This past Yom Kippur, my father, an 84-year-old Holocaust survivor, surprised our family by recounting a wartime Kol Nidre observance that stirred his soul.
It was erev Yom Kippur, September 26, 1944. My father, Kurt Lion, was in the French underground, acting as a scout for the advancing American Seventh Army in central France.
As dusk fell, he was scouting the town of Salieres in a jeep, checking to see if it was safe for U.S. Army contingents to move in following the German retreat. He was ducking into a narrow alleyway when he heard a hubbub coming from a nearby house. Intrigued, he went to investigate and discovered it was the sound of prayer.
My father, outfitted with a gun and army fatigues, went into the house and saw a small crowd with prayer books in hand. He was astounded to see one of the men wearing a tallis, because in those terrible Holocaust years, he did not expect to find any living Jews still in the area.
Four years before, he had been deported from southwest Germany with his parents and 6,000 other Jews to the Rivesaltes internment camps in southern France run by the pro-Nazi Vichy government. In 1941, his father, Philip, died from the horrible conditions there. In 1942, his mother, Rosa, died in Auschwitz.
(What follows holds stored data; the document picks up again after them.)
First-principles data

MgSO₄ (space group Cmcm, #63), (001) biaxial strain, ε = -1% / rev-vdW-DF2 / average electron effective mass 0.49 m_0
ordered Ba₀.₅Sr₀.₅Hf₀.₅Ti₀.₅O₃ (space group Pmm2, #25) / PBE / average electron effective mass 0.70 m_0
zinc-blende CdS (space group F4̄3m, #216), at 1 GPa / PBEsol / average electron effective mass 0.11 m_0; vs experiment: CdS (P63mc) at ambient pressure: electron mass = 0.2 m_e (at Γ)
Li₆NCl₃ (space group I4/m, #87), constrained to the Li₆NBr₃ lattice / PBEsol+D3(BJ) / average electron effective mass 0.40 m_0
h-BN, +2.4% biaxial strain parallel to (0001), zero out-of-plane strain / LDA (VWN) / average electron effective mass 0.50 m_0
ZnLaScO₄ (space group I4mm, #107) / PBEsol / average electron effective mass 0.66 m_0
Zn₃SSe₂ (space group Imm2, #44) / PBEsol / average electron effective mass 0.11 m_0
ordered MoS₁.₅Se₀.₅ (space group P3m1, #156), applied [112̄0]–[0001] shear of +3.6% / LDA (remark: doubtful) / average electron effective mass 0.53 m_0
ordered In₀.₂₅Ga₀.₅Al₀.₂₅As (space group Cm, #8) / TASK (remark: doubtful) / average electron effective mass 0.11 m_0
HfZrSnO₆ (space group P3m1, #156), at 2.5 GPa / PBE / average electron effective mass 0.69 m_0
MgO (space group P4₂/mnm, #136) / GLLB-SC / average electron effective mass 0.45 m_0
SnHfSiO₆ (space group P1, #1) / PBEsol / average electron effective mass 0.61 m_0
ordered Al₀.₅InGa₀.₅O₃ (space group R3, #146) / vdW-DF-cx / average electron effective mass 0.21 m_0
Mg₄Ta₂S₉ (space group P3̄c1, #165) / PBEsol / average electron effective mass 0.47 m_0
ordered Zr₀.₅Ti₀.₅O₂ (space group P4̄m2, #115), at 5 GPa / TPSS (remark: doubtful) / average electron effective mass 1.04 m_0
SnSi₆C₇ (space group R3m, #160), (112̄0) biaxial strain, ε = +1% / GFN1-xTB (tight binding) (remark: doubtful) / average electron effective mass 0.75 m_0
BaPbZr₂O₆ (space group I4̄2m, #121) / PBEsol (remark: doubtful) / average electron effective mass 0.48 m_0
InBNAs (space group P-6m2) / vdW-DF-cx (remark: doubtful) / average electron effective mass 0.19 m_0
clinopyroxene MgGeO₃, +3.6% [001] uniaxial strain / LDA / average electron effective mass 0.34 m_0
Ba3SrTa2O9 (space group P-3m1), -1% biaxial strain in the (11-20) plane / PBEsol / average electron effective mass 0.66 m_0
NbVO₅ (space group Cm, #8), -3.6% biaxial strain parallel to (001), zero out-of-plane strain / PBEsol / average electron effective mass 1.38 m_0
ordered Ge₀.₃Si₀.₇ (space group Imm2, #44) / r²SCAN / average electron effective mass 0.25 m_0
In₄AlGaSe₃S₃ (space group Cm, #8), at 1.5 GPa / PBE+D3(BJ) / average electron effective mass 0.30 m_0
NaAgBr₂ (space group P3m1, #156) / LDA (VWN) / average electron effective mass 0.26 m_0
ordered K₀.₅Li₀.₅NbO₃ (space group R3, #146) / PBE (remark: doubtful: the result may have an error that comes from the set-up or the analysis) / average electron effective mass 1.14 m_0
ScCu₂GaO₄ (space group C2/m, #12) / PBEsol / average electron effective mass 0.48 m_0
TlF, atomically thin sheet / vdW-DF-cx / average electron effective mass 0.37 m_0
SrAl2HfO6 (space group P4/mmm) / PBE / average electron effective mass 0.58 m_0
Al₂SbPO₈ (space group P222, #16) / PBE+D3(BJ) / average electron effective mass 0.71 m_0
ordered YIn₀.₅Ga₀.₅O₃ (space group P6̄m2, #187) / r²SCAN / average electron effective mass 0.41 m_0
MoSSe (space group P6₃mc, #186) / PBE+D3(BJ) / average electron effective mass 0.55 m_0
PbSi2N4 (space group P21/m) / PBE / average electron effective mass 0.43 m_0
{"compound": "La3O4", "space_group": "R-3m", "method": "r²SCAN", "D_calc [g/cm3]": 6.10, "decomposition energy ΔEd (compound minus competing phases) [meV/atom]": 36, "E_coh [eV/atom]": 6.78, "DOS at the Fermi level [per eV per atom]": 0.14}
| crystal | space group | case | lab value | functional | calculated VBM–CBM gap [eV] |
|---|---|---|---|---|---|
| monoclinic ordered W₀.₇₅Mo₀.₂₅O₃ | Cm | at p = 5 GPa | - | HSE06@PBE | 2.74 |
| trigonal MnCuTe₂ | P3̄m1 | shear strain of +4.5% between the [112̄0] and [0001] directions | - | DFT-PBEsol | 0.00 |
| bismuthinite (Bi2S3) | Pnma | -1.2% biaxial strain in the (001) plane | unstrained Bi2S3 (orthorhombic, Pnma): band gap = 1.25 eV | PBE+D3(BJ) | 1.18 |
| Sr2RuNbO6 | C2/m | +1% uniaxial strain along [010] | - | DFT-PBE | 0.00 |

My father managed to escape from the camps and tricked the Vichy police into issuing him identity papers under a Protestant alias. With these papers he became a farm laborer in central France, where he joined the underground, eventually serving as a scout under a gentile alias.
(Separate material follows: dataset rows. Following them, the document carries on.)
DFT results

MnScSe3 [No. 12] by r2SCAN meta-GGA → distance to the next valence band of its spin 0.12 eV
Fe2Rh [No. 65] by r2SCAN meta-GGA → mean Bader basin volume (Fe) 11.1 Å³, mean Bader basin volume (Rh) 16.4 Å³
CaNiZnSi2 [No. 119] by r2SCAN meta-GGA → states at the Fermi level per eV per atom of its element (Ca 3d) 0.26, states at the Fermi level per eV per atom of its element (Ni 3d) 0.57, states at the Fermi level per eV per atom of its element (Zn 3d) 0.018, states at the Fermi level per eV per atom of its element (Si 3p) 0.32
Sr2TbPaO6 [No. 14] by r2SCAN meta-GGA → energy of formation -3.64 eV per atom
TiPd6Al5 [Immm] by r2SCAN meta-GGA → nearest neighbours (Pd–Al) 2.65 Å, nearest neighbours (Ti–Pd) 2.66 Å
Mg2CuSi [No. 38] by r2SCAN meta-GGA → nearest neighbours (Cu–Si) 2.38 Å, nearest neighbours (Mg–Cu) 2.76 Å, nearest neighbours (Mg–Si) 2.76 Å
Cd3TeO6 [R-3] by r2SCAN shifted to the HSE06 gap → computed onset above band gap 0.91 eV, onset of direct absorption at 10 per μm 4.07 eV, direct absorption at 589 nm 0.00 per μm, efficiency of an ideal solar cell 0.5 μm thick by direct absorption 3.7 %
FeV3(PO4)6 [No. 146] by HSE06 hybrid DFT → computed least direct gap 2.50 eV
Cs3AgSe2 [No. 167] by r2SCAN+rVV10 → distance to the next valence band 0.00 eV
Pd3Ag4Au2 [No. 12] by r2SCAN meta-GGA → colour CIELAB (L*) 81, colour CIELAB (a*) 1, colour CIELAB (b*) 4, colour CIELAB (C*) 4
SrAg2ZnAl [No. 44] by r2SCAN meta-GGA → electrons per atom (filled shells, Ag 4d) 9.8, band centre from the Fermi level (filled shells, Ag 4d) -5.13 eV, electrons per atom (filled shells, Zn 3d) 10, band centre from the Fermi level (filled shells, Zn 3d) -7.48 eV, electrons per atom (filled shells, Al 3p) 3.0, band centre from the Fermi level (filled shells, Al 3p) -2.33 eV
NaLiWF6 [No. 15] by r2SCAN+U → energy above hull 18 meV/atom, density 4.71 g/cm³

Calculated properties

cubic CsRbAuCl (space group F-43m) was studied in HSE06, where its volume equals 37.4 Å³/atom. orthorhombic InGa3As2Sb2 (space group Amm2) (at 4 GPa) was studied in B3LYP+SOC, where its volume equals 26.8 Å³/atom. tetragonal LiAlS2 (space group I-42d) was studied in AM05, where its volume equals 19.9 Å³/atom. Experimentally, InTaO4 (P2/c) has a volume of 11.98 Å³/atom (diffraction). orthorhombic InTaO4 (space group Cmmm) was studied in SG4, where its volume equals 12.4 Å³/atom. Within PBEsol, monoclinic Nb6C2ON3 (space group Cm) (-1.2% biaxial strain in the (001) plane) is found to have a volume of 11.3 Å³/atom. When unstrained BaAg2SnS4 (I222) is measured, the volume is 24.78 Å³/atom (diffraction). orthorhombic BaAg2SnS4 (space group I222) (-1.2% uniaxial strain along [010]) was studied in MACE-MPA-0 (machine-learned potential), where its volume equals 25.9 Å³/atom. orthorhombic Ag2GeSSe2 (space group Imm2) was studied in PET-MAD-S 1.6 (machine-learned potential), where its volume equals 24.3 Å³/atom. rhombohedral InNiF6 (space group R-3) (+3% uniaxial strain along [0001]) was studied in PBEsol (remark: doubtful), where its volume equals 12.5 Å³/atom.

“I had to hide my Jewishness to get the identity papers and survive,” my father recalled. “I couldn’t tell anyone who I was because those in the underground would no longer trust me. They might even shoot me as a German spy. It was a very strange time. I had to shut off a large part of myself. I couldn’t be myself, a Jew.”
So my father listened silently as the congregation leader, overjoyed by the arrival of an Allied scout, explained that it was Yom Kippur, a solemn Jewish holiday. He invited him to stay.
“I hadn’t even known it was Yom Kippur,” my father remembered. “I didn’t react, continuing to play the role of a non-Jew. But I accepted his invitation and took the Hebrew-French prayer book he offered me.
My father listened as the man began to recite the Kol Nidre prayer in the French translation. He looked down at the book, saw the Hebrew lettering, and then suddenly it happened. The part of himself that he had shut off for so long emerged and, in full voice, he was singing Kol Nidre in Hebrew – as he had in his childhood.
My father suddenly felt that his father was right there at his shoulders, harmonizing with him. They were praying one last time together. It was surreal, and he sang with intense emotion. He had never sung better, before or since. They were all crying in that room, as there was so much pent-up emotion. The end of the war was in sight, as the long nightmare of the Nazi era was coming to an end.
When my father finished, the group excitedly crowded around him. They heaped salutations on him, praised him for making their first Kol Nidre out of hiding so memorable, and began to pepper him with questions.
But my father, taken aback by his lapse in hiding his true identity, reverted back to his survival mode. He said he must resume his duties, left the house, and returned to his unit.
But the wellsprings of his Jewish soul had been opened. A week or two later, when he learned that one of the American soldiers was also Jewish, he shared his secret with him. He also revealed that he had two sisters in America who had managed to escape before the war. Through Army mail, my father was able to contact his sisters for the first time in four years, and they were overjoyed to learn that he was alive.
In 1946, my father was discharged from the French military and immigrated to America. He married my mother, another survivor, and raised my two sisters and me.
Over the years, our father told our family many of his wartime experiences. Yet he had never told us this story before.
We know that there are no coincidences. And it was no coincidence that my father found himself at a Kol Nidre service that reconnected him to his people, his Jewish soul, and eventually, his sisters in America.